WHAT YOU NEED TO DO: Below are entries; output exactly the lines from the one with "Computed values" to the one with "functional: optB88-vdW", both included, and nothing else.

Collected data entries:
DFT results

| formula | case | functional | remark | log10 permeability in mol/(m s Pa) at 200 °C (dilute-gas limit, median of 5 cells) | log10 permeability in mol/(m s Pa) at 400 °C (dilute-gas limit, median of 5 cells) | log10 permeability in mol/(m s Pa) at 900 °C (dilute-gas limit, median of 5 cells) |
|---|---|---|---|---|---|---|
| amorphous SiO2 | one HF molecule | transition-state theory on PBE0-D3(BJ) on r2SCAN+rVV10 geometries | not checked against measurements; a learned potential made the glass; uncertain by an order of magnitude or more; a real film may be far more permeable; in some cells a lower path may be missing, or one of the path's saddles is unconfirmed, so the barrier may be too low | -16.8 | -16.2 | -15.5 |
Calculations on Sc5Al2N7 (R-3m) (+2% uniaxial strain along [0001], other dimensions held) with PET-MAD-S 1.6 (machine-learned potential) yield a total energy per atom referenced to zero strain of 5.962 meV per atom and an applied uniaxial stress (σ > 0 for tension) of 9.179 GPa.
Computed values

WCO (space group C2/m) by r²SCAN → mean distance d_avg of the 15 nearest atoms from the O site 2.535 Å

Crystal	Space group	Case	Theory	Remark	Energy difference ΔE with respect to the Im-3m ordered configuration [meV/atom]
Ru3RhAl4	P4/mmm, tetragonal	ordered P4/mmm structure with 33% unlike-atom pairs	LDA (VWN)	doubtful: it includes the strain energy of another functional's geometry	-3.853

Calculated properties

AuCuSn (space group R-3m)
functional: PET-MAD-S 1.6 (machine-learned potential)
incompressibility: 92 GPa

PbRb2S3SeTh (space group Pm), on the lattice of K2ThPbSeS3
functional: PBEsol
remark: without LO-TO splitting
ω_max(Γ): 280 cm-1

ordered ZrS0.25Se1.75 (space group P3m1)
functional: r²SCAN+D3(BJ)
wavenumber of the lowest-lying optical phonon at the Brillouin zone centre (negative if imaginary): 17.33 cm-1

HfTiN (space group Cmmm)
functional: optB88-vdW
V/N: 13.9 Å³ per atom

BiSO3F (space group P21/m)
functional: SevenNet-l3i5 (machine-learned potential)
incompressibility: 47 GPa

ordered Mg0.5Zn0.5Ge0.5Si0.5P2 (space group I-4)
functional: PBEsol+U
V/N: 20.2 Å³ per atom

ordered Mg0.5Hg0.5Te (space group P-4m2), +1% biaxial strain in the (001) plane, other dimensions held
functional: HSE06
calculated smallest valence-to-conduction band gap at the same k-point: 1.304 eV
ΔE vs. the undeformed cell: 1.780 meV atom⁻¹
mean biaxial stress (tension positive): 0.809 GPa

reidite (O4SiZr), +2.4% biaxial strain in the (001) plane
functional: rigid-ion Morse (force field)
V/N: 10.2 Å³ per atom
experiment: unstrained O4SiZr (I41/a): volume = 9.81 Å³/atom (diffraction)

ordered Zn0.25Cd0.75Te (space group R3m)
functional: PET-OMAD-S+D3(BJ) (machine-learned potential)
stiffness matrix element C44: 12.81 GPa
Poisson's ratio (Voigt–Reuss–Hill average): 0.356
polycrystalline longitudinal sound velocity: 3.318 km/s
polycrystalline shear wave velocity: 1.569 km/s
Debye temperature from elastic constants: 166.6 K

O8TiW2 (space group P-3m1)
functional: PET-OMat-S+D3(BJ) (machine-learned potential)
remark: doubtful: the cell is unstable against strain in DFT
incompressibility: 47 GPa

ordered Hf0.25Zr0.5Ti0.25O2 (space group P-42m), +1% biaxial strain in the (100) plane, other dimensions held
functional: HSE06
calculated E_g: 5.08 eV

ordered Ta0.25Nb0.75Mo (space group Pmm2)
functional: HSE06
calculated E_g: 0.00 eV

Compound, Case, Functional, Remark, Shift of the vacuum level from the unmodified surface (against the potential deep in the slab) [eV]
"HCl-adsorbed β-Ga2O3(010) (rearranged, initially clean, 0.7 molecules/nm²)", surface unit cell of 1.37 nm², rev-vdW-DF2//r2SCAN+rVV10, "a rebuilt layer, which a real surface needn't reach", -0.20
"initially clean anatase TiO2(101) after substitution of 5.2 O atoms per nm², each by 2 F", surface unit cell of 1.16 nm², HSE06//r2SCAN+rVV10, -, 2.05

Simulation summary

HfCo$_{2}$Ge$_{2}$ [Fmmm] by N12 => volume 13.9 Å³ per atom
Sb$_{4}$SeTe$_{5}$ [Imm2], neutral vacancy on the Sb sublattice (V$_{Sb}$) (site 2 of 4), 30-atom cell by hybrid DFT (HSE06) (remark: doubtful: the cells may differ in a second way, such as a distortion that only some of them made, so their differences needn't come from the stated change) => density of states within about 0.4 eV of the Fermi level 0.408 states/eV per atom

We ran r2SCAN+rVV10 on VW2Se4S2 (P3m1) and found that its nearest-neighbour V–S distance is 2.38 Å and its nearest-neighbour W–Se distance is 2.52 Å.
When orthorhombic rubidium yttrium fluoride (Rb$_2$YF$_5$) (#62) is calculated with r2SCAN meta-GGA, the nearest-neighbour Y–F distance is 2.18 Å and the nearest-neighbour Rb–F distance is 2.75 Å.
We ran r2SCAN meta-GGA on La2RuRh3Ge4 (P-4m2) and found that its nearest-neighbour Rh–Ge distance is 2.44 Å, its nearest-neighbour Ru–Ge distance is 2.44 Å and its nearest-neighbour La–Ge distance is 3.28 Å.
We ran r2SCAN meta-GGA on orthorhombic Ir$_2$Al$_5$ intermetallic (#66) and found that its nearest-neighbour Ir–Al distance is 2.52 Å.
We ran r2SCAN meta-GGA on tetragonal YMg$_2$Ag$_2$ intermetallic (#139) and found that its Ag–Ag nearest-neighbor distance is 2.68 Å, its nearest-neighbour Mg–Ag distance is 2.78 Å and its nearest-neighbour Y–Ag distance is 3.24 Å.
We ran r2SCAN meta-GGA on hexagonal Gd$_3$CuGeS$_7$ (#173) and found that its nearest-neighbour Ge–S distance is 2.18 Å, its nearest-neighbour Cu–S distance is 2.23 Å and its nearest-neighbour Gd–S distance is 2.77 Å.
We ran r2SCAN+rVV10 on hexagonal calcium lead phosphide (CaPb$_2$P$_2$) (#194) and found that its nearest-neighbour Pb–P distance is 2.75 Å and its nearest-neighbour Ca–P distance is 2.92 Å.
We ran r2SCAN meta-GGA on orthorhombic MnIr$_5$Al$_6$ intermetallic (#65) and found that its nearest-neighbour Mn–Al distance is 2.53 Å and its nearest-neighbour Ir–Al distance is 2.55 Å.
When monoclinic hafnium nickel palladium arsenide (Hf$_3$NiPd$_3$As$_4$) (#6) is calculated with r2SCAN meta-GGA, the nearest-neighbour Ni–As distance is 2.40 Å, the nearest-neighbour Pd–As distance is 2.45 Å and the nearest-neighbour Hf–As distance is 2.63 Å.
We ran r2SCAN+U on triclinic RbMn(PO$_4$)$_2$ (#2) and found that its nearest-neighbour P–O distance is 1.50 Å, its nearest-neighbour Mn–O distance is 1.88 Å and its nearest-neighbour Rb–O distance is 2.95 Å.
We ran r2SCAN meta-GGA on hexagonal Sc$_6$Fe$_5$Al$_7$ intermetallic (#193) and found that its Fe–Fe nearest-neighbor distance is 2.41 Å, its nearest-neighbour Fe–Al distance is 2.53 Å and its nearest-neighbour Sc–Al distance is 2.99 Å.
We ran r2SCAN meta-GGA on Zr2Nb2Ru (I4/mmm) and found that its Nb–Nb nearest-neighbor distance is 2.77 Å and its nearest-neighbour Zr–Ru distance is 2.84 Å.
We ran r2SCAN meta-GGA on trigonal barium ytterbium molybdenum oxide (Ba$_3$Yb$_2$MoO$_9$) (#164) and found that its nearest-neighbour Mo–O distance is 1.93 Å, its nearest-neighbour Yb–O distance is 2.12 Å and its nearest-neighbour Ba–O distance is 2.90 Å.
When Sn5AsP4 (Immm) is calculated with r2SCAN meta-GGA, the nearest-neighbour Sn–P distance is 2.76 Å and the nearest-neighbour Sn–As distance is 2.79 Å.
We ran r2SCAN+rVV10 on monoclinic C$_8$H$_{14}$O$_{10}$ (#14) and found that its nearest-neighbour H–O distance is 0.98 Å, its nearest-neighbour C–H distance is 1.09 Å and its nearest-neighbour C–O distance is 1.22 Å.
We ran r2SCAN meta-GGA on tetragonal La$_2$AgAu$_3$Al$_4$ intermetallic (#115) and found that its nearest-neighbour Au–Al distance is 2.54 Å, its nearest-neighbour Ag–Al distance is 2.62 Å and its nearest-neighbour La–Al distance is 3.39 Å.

PROBLEM SOLUTION:
Computed values

WCO (space group C2/m) by r²SCAN → mean distance d_avg of the 15 nearest atoms from the O site 2.535 Å

Crystal	Space group	Case	Theory	Remark	Energy difference ΔE with respect to the Im-3m ordered configuration [meV/atom]
Ru3RhAl4	P4/mmm, tetragonal	ordered P4/mmm structure with 33% unlike-atom pairs	LDA (VWN)	doubtful: it includes the strain energy of another functional's geometry	-3.853

Calculated properties

AuCuSn (space group R-3m)
functional: PET-MAD-S 1.6 (machine-learned potential)
incompressibility: 92 GPa

PbRb2S3SeTh (space group Pm), on the lattice of K2ThPbSeS3
functional: PBEsol
remark: without LO-TO splitting
ω_max(Γ): 280 cm-1

ordered ZrS0.25Se1.75 (space group P3m1)
functional: r²SCAN+D3(BJ)
wavenumber of the lowest-lying optical phonon at the Brillouin zone centre (negative if imaginary): 17.33 cm-1

HfTiN (space group Cmmm)
functional: optB88-vdW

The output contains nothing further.